Ivory Coast's cocoa regulator on Thursday started distributing electronic cards to cocoa farmers to help track beans from plantations to their export ports and ensure the growers are paid a guaranteed price for their produce.
The countrywide exercise is part of a response to plans by the European Union to ban imports of commodities and products linked to deforestation and rights abuses by 2024.
Ivory Coast, the world's top cocoa producer has been criticised over the years for using thousands of child labourers in farms, and destroying large areas of forests and national parks to expand production.
Authorities have previously said they are tackling the issue of child labour and acknowledged that farming is encroaching on forests.
In 2019, the Coffee and Cocoa Council (CCC) commissioned a study to establish the number of cocoa farmers and where they operate. It registered 995,000 farmers and found that 15% of plantations were in protected forest areas.

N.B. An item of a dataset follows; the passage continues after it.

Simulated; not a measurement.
{"formula": "NpMgPd6", "space_group": "P4/mmm", "property": "magnetic ground state among collinear orders", "method": {"name": "r²SCAN", "program": "dft", "known_error": "On compounds of Ce, Yb and the actinides in our tests, it told rightly whether a magnet has a net moment or is an antiferromagnet in 29 of 41, and gave moments to 30 of 43 that have no magnetic order."}, "notes": ["The moments are spins alone, and a site's is that within a sphere whose radius is about 0.4 of its atom's shortest bond.", "The values with spin–orbit coupling rest on a further run, with no atom moved and the spins started along c. All the others leave it out. A small change in an actinide's spin doesn't show that the coupling matters little.", "A partly filled 5f shell has several states in r²SCAN, and a calculation can end in one that is up to 0.1 eV per atom above the lowest, with another gap and another ranking of the magnetic orders. In our tests, r²SCAN's volumes for metals with moments on uranium, plutonium or americium ran from 6% too small to 15% too large.", "The moments on neptunium are the spins alone, without the orbital moment, which opposes the spin and is usually as large or larger. The real moments on neptunium, and their order, may be quite different, and in many such metals they vanish.", "DFT can miss strong correlation in the 5f bands of neptunium, so the real states at the Fermi level may be quite different.", "r²SCAN can give a metal moments that are too large, or that the real one lacks, and can choose the wrong order."], "caution": "Some of these results are doubtful; see the notes after them.", "values": {"magnetic_order": "antiferromagnetic", "kind_of_order_is_decided_in_this_method": false, "net_moment_μB_per_formula_unit": 0.0, "site_moments_μB": {"Np": [2.96, -2.96]}, "with_spin_orbit": {"sizes_of_spin_moments_μB": {"Np": 2.77}}, "without_it_on_the_same_k_points": {"sizes_of_spin_moments_μB": {"Np": 2.95}}, "list_of_orders_from_another_structure_or_filling": [{"order": "the ground state's order (spins opposed in half of the Np–Np pairs at 4.07 Å and all at 7.91 Å)", "energy_meV_per_magnetic_atom": -216}, {"order": "spins opposed in half of the Np–Np pairs at 4.07 Å and none at 7.91 Å", "energy_meV_per_magnetic_atom": -214}, {"order": "spins opposed in all of the Np–Np pairs at 4.07 Å and all at 7.91 Å", "energy_meV_per_magnetic_atom": -84}, {"order": "spins opposed in all of the Np–Np pairs at 4.07 Å and none at 7.91 Å", "energy_meV_per_magnetic_atom": -74}, {"order": "parallel spins", "energy_meV_per_magnetic_atom": 0}]}, "structure": {"cell": {"a": 4.073, "c": 7.896}, "sites": [["Np", "1a", 0, 0, 0], ["Mg", "1b", 0, 0, 0.5], ["Pd", "1c", 0.5, 0.5, 0], ["Pd", "1d", 0.5, 0.5, 0.5], ["Pd", "4i", 0, 0.5, 0.2566]], "relaxed_in": "r²SCAN", "starting_structure": "a calculated one from the Alexandria database"}, "ground_state": {"method": "r²SCAN", "program": "dft", "energy_above_hull_meV_per_atom": 0}, "notes_on_the_results": {"notes": ["By their coarse meshes of k-points, the list's energies can be several meV off.", "The runs in the list of orders had another structure, spin state or filling of the orbitals than the ground state, so their energies don't measure the coupling of its spins.", "Spins are opposed in half of the Np–Np pairs at 4.07 Å and in all at 5.76 Å. The spins form alternating (101) layers, 3.6 Å apart.", "This is the lowest state found from seven collinear starts. The list's distances and energies, per Np, are from rougher runs with fewer k-points, on the structure relaxed from parallel spins. With the two compared states relaxed and with the full k-points, this state lies 258 meV per Np below parallel spins. The list leaves out further states, from −71 up.", "Its orders lie further apart than couplings of spins could put them, mostly by their fillings of the 5f orbitals, so the order is in doubt."]}}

The new card system, which will start operating at the start of the next cocoa season on Oct.1, will enable the CCC to reject beans grown illegally and trace them from plantations to the ports of Abidjan and San Pedro.
"The European Union voted a new law that will be implemented soon, and this pushes us to develop a traceability and certification system," CCC head Yves Brahima Kone told hundreds of cocoa farmers collecting their cards in the northern city of Agboville.
The cards are also integrated with an electronic payment and wallet system that will allow farmers to get the guaranteed farmgate price of 900 CFA francs ($1.52) per kg of beans, which many buyers do not respect.
"It is the first time I have a bank card that I can use to withdraw cash. I have never had a bank account and I am happy because now I can sell my cocoa for the guaranteed price," said Jean Dominique Boua, who farms outside Agboville.
The CCC has already given out 100,000 cards since a pilot project in April last year. It aims to distribute around 50,000 cards per month until the end of the current season.